Please repeat, from the entries that follow, the lines from the one containing "Pt -1.946 3.884 -5.883" through the one containing "Rh -1.944 5.826 0" exactly, adding nothing.

'''

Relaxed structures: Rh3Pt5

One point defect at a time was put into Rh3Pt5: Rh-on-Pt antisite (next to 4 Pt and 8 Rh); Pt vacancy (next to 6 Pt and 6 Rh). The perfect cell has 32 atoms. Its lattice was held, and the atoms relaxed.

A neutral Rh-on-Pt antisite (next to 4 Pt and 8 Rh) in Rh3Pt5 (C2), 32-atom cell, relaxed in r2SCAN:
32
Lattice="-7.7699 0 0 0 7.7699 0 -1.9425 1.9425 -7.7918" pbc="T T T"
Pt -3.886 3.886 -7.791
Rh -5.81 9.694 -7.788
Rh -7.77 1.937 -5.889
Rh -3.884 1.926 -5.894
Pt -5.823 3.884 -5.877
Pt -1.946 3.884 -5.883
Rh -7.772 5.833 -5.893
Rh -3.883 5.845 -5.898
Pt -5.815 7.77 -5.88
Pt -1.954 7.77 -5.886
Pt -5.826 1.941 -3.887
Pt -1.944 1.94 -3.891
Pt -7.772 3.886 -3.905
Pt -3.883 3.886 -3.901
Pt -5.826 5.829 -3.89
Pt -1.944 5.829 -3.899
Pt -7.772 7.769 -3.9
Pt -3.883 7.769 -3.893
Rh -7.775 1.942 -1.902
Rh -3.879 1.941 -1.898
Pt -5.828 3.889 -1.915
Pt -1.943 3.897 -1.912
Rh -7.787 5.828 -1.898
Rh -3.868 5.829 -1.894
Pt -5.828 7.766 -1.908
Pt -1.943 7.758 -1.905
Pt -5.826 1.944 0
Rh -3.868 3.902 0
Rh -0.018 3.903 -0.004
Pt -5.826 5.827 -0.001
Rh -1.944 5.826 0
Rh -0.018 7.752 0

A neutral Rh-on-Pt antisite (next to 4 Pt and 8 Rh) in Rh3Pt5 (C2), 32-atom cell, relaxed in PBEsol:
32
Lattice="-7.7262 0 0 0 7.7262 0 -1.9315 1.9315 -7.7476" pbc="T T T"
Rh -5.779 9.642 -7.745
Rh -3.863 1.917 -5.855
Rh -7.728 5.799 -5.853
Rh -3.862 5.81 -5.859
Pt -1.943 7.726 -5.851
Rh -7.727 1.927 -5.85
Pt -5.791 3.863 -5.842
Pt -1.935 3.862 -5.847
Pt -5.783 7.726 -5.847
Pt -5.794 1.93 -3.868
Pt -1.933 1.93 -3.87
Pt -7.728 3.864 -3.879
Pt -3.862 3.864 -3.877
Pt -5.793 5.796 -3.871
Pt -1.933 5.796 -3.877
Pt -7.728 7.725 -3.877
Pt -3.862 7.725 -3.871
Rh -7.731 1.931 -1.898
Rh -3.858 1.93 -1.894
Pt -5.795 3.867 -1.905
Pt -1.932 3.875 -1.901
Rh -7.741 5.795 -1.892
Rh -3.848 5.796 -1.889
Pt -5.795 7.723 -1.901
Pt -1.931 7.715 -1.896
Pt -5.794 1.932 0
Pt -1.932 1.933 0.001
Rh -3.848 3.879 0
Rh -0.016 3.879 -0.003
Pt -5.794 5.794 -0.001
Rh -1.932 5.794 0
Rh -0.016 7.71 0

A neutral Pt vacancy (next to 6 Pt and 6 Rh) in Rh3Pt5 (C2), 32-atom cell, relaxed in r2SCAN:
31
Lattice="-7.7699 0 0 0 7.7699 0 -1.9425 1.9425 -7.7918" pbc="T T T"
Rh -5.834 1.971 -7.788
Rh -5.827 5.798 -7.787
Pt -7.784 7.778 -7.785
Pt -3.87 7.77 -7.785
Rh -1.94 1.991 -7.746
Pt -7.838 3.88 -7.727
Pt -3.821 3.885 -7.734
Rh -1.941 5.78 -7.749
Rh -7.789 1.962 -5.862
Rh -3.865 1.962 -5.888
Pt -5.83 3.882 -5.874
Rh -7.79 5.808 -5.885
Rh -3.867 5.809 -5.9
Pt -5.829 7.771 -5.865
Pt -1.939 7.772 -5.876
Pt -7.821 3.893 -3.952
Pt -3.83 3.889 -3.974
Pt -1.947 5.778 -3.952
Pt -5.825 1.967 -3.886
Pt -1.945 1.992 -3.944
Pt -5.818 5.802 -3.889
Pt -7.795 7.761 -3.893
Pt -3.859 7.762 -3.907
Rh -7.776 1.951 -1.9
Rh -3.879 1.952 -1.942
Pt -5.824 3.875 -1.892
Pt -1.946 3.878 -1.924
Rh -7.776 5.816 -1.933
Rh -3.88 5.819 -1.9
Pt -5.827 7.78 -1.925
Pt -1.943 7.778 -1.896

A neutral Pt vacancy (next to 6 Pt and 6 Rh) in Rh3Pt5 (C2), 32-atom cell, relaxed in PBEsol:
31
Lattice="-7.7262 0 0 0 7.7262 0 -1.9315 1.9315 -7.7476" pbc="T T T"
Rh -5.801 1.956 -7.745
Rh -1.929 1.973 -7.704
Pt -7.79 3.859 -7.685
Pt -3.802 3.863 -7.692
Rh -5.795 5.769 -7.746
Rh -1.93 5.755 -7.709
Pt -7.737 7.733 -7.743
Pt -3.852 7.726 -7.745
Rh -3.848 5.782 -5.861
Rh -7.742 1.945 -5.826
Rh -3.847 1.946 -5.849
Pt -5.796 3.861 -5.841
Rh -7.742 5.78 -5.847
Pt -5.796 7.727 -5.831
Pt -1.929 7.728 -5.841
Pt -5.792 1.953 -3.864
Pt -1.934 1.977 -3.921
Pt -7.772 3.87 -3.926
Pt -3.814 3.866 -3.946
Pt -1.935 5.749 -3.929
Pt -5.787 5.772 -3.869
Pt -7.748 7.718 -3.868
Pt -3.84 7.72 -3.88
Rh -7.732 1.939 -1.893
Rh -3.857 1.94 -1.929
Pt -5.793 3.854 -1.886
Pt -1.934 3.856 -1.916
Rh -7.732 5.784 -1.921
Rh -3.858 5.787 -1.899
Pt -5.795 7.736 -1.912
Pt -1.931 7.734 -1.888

'''

* _ANSWER SPACE_:
Pt -1.946 3.884 -5.883
Rh -7.772 5.833 -5.893
Rh -3.883 5.845 -5.898
Pt -5.815 7.77 -5.88
Pt -1.954 7.77 -5.886
Pt -5.826 1.941 -3.887
Pt -1.944 1.94 -3.891
Pt -7.772 3.886 -3.905
Pt -3.883 3.886 -3.901
Pt -5.826 5.829 -3.89
Pt -1.944 5.829 -3.899
Pt -7.772 7.769 -3.9
Pt -3.883 7.769 -3.893
Rh -7.775 1.942 -1.902
Rh -3.879 1.941 -1.898
Pt -5.828 3.889 -1.915
Pt -1.943 3.897 -1.912
Rh -7.787 5.828 -1.898
Rh -3.868 5.829 -1.894
Pt -5.828 7.766 -1.908
Pt -1.943 7.758 -1.905
Pt -5.826 1.944 0
Rh -3.868 3.902 0
Rh -0.018 3.903 -0.004
Pt -5.826 5.827 -0.001
Rh -1.944 5.826 0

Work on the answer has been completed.